A Business Plan - Crucial Tool for an Investor
Essay by biscuitmomma81 • August 5, 2013 • Essay • 385 Words (2 Pages) • 1,578 Views
A business plan is a very crucial tool for an investor to look at when they are considering market opportunities. The investors need to be sure that they would want to actually invest within a specific business and if they do they need to be sure that they don't invest more in to the business than what the investment is actually worth. Assets will show what a company both owns and owes which determines what type of return could be made on an investment. Annual reports of a company can give investors advantage of knowing when company stocks are doing very well or if it's a good time for them to sell. The cash or cash equivalents that show on these reports will show the overall structure of the company. The investors will be able to see how much is where, actual dollar amounts, as well as what has increased or decreased within the specific time period of these reports. Even though investors will look at all of this different information net earnings will be one of the biggest things investors will be looking at for their decisions, because this is what is considered to be the company's bottom line. The net revenue, expenses, and income will show an investor if this company is profitable enough for the investment that they are considering.

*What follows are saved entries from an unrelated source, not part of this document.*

These notes report only estimates from a machine-learned model of what the named methods would give, not calculations or measurements. Some random noise has been added.

Here the segregation energy (final minus initial energy as the dopant leaves the semiconductor interior for the best interface site) for an extra S atom between lattice sites at the W/Si(111) interface (remark: an idealized interface) is given by ML-estimated r2SCAN as -1.9 eV.
ML-estimated r2SCAN puts the interfacial dopant segregation energy for Hf at an interstitial site sitting between the LaIr2 film and the Si(110) surface (remark: an idealized interface) at about -2.1 eV.
With the ML-estimated r2SCAN functional, the solute segregation energy (energy with the dopant at its preferred interface site less that with it in the semiconductor) for an interstitial H atom in the interfacial region of PdCoO2/Si(111) (remark: an idealized interface) works out to -1.1 eV.
In the ML-estimated r2SCAN description of an extra Na atom between lattice sites at the interface of Y2Au on Si(100) (remark: an idealized interface), the minimum segregation energy (interface minus semiconductor interior, at the most favourable site) is -1.16 eV.
With the ML-estimated r2SCAN functional, the interfacial segregation energy (energy at the preferred interface site, taking the semiconductor interior as zero) for Si substituting for Ge at the buried interface of Lu5Si3-covered Ge(100) (remark: an idealized interface) works out to -0.40 eV.
Our ML-estimated r2SCAN estimate of the segregation energy (dopant energy at the best interface site minus that inside the semiconductor) for Co at an interstitial site at the interface of NbCo2Ga on Si(100) (remark: an idealized interface) is -2.4 eV.
The value we adopt for the ML-estimated r2SCAN interfacial segregation energy (energy at the preferred interface site, taking the semiconductor interior as zero) of Bi on a host lattice site at the interface that Ge(100) forms with TiZrO4 (remark: an idealized interface; a learned potential made the glass) is about -0.3 eV.
ML-estimated r2SCAN best-site segregation energy (interface minus semiconductor interior) for one Zn atom in place of a host Si atom located at the Si(110)/IrSi (MnP type) boundary (remark: an idealized interface): -1.1 eV.
As for the YRh5 (relaxed from COD 1523668)/Ge(111) interface with an extra Li atom between lattice sites (remark: an idealized interface), the interface segregation energy with ML-estimated r2SCAN comes out at -0.41 eV.
In this work, the interface segregation energy (referenced to the dopant inside the semiconductor, negative if the best interface site attracts it) for Lu3Si5 on Ge(110) with Cl at an interstitial site at the interface (remark: an idealized interface) at the ML-estimated r2SCAN level is -4.2 eV.
Here the energy of segregation (dopant at the optimal interface site minus dopant in the semiconductor) for Ga on a host lattice site at the Yb3Ge5/Si(111) interface (remark: an idealized interface) is given by ML-estimated r2SCAN as -0.8 eV.
The ML-estimated r2SCAN data give the best-site segregation energy for substitutional In sitting between the La2O3 film and the Si(100) surface (remark: an idealized interface; a learned potential made the glass) as -0.8 eV.
For the minimum segregation energy (interface minus semiconductor interior, at the most favourable site) of an interstitial Fe atom at an interface site in the Yb3Ge5/Ge(111) stack (remark: an idealized interface), ML-estimated r2SCAN yields -2.0 eV.
For reference, the ML-estimated r2SCAN segregation energy (best interface site versus semiconductor bulk, negative values favour pile-up) for one Pd atom in an interstitial position placed at the Pt (fcc)-on-Si(111) interface (remark: an idealized interface) is -2.82 eV.
ML-estimated r2SCAN energy of segregation (dopant at the optimal interface site minus dopant in the semiconductor) for the P_Ge substitutional defect at the junction of YSi (CrB type) and Ge(100) (remark: an idealized interface): -1.84 eV.
Estimated by a model fitted to DFT

At the ML-predicted HSE06 level, the Ni–In complex ($\mathrm{Ni_{Al}}$–$\mathrm{In_{Al}}$) in alpha-Al$_{2}$O$_{3}$ (remark: shallow levels aren't counted) shows a (+/2+) defect level above the top of the valence band of 0.16 eV.

At the ML-estimated HSE06 level, C on In's site next to C on O's site in bixbyite In2O3 (Ia-3) (remark: shallow levels aren't counted) shows a (+/2+) defect level above the top of the valence band of 2.57 eV.

According to ML-HSE06, Lu on Si's site next to Sn on Si's site in alpha-quartz SiO2 (P3221) (remark: shallow levels aren't counted) has a (2-/-) defect level above the top of the valence band of 7.09 eV.

At the surrogate HSE06 level, the Al–vacancy complex ($\mathrm{Al_{i}}$–$\mathrm{V_{N}}$) in wurtzite AlN (remark: shallow levels aren't counted) shows a (3+/4+) defect level above the top of the valence band of 1.78 eV.

At the ML-predicted HSE06 level, the Ga–Ga complex ($\mathrm{Ga_{Sr}}$–$\mathrm{Ga_{Sr}}$) in tetragonal SrTiO$_{3}$ (remark: shallow levels aren't counted) shows a (0/2+) defect level above the top of the valence band of 3.11 eV.

At the ML-estimated HSE06 level, the Sb–B complex ($\mathrm{Sb_{Zr}}$–$\mathrm{B_{Zr}}$) in baddeleyite (ZrO$_{2}$) (remark: shallow levels aren't counted) shows a (0/+) defect level above the top of the valence band of 0.87 eV.

According to ML-estimated HSE06, Re on Zr's site next to W on Zr's site in HfZrO4 (Pc) (an ordered alloy) (remark: shallow levels aren't counted) has a (4+/5+) defect level above the top of the valence band of 2.31 eV.

At the ML-HSE06 level, the H–Ti complex ($\mathrm{H_{i}}$–$\mathrm{Ti_{B}}$) in h-BN (remark: shallow levels aren't counted) shows a (-/0) defect level above the top of the valence band of 4.66 eV.

According to ML-estimated HSE06, the Ti–Na complex ($\mathrm{Ti_{Si}}$–$\mathrm{Na_{Si}}$) in beta-Si$_{3}$N$_{4}$ (#176) (remark: shallow levels aren't counted) has a (0/+) defect level above the top of the valence band of 0.46 eV.

At the estimated HSE06 level, Mg on Ti's site next to interstitial Cu in rutile TiO2 (P42/mnm) (remark: shallow levels aren't counted) shows a (0/+) defect level above the top of the valence band of 0.39 eV.

According to ML-HSE06, the Fe–P complex ($\mathrm{Fe_{i}}$–$\mathrm{P_{Si}}$) in diamond cubic Si (#227) (remark: shallow levels aren't counted) has a (0/+) defect level above the top of the valence band of 1.12 eV.

According to estimated HSE06, the Mg–F complex ($\mathrm{Mg_{Si}}$–$\mathrm{F_{N}}$) in Si$_{2}$N$_{2}$O (#36) (remark: shallow levels aren't counted) has a (4-/2-) defect level above the top of the valence band of 6.59 eV.

According to ML-HSE06, the Zn–Zn complex ($\mathrm{Zn_{Ge}}$–$\mathrm{Zn_{Ge}}$) in α-Ge (remark: shallow levels aren't counted) has a (3-/2-) defect level above the top of the valence band of 0.49 eV.

At the ML-estimated HSE06 level, N on O's site next to interstitial C in β-Ga2O3 (C2/m) (remark: shallow levels aren't counted) shows a (2+/3+) defect level above the top of the valence band of 0.94 eV.

At the ML-predicted HSE06 level, the Na–S complex ($\mathrm{Na_{i}}$–$\mathrm{S_{As}}$) in zinc-blende GaAs (#216) (remark: shallow levels aren't counted) shows a (0/2+) defect level above the top of the valence band of 1.12 eV.

At the ML-HSE06 level, the Zn–Pt complex ($\mathrm{Zn_{Si}}$–$\mathrm{Pt_{Ge}}$) in zinc-blende Si$_{0.5}$Ge$_{0.5}$ (#216) (ordered alloy structure) (remark: shallow levels aren't counted) shows a (2-/-) defect level above the top of the valence band of 0.71 eV.

At the surrogate HSE06 level, the Ta–Cd complex ($\mathrm{Ta_{Sn}}$–$\mathrm{Cd_{Sn}}$) in α-SnO (remark: shallow levels aren't counted) shows a (-/+) defect level above the top of the valence band of 0.19 eV.

At the surrogate HSE06 level, the S–As complex ($\mathrm{S_{C}}$–$\mathrm{As_{C}}$) in 4H-SiC (#186) (remark: shallow levels aren't counted) shows a (2+/3+) defect level above the top of the valence band of 2.15 eV.

At the ML-estimated HSE06 level, the Si–Mn complex ($\mathrm{Si_{Hf}}$–$\mathrm{Mn_{Hf}}$) in monoclinic HfO$_{2}$ (remark: shallow levels aren't counted) shows a (-/0) defect level above the top of the valence band of 1.84 eV.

Creditors will use the information from financial statements and annual reports to both review and assess the business. A business will need financial assistance in order to maintain the expenses that come along with running a company and in order to do so they will need credit. A business can use their statements and reports to show credit worthiness in order to get credit faster or get more credit all together. The creditors will look at cash, what is processed through both accounts payable and receivable, the company's debt, revenue, and all over income in order to decide what type of credit the business may need, the amount of credit a business may need, and for specific lengths of time it may be extended. All of this information is going to show a creditor whether a business is in good standing enough to be able to pay back any given amount of credit that a creditor may provide.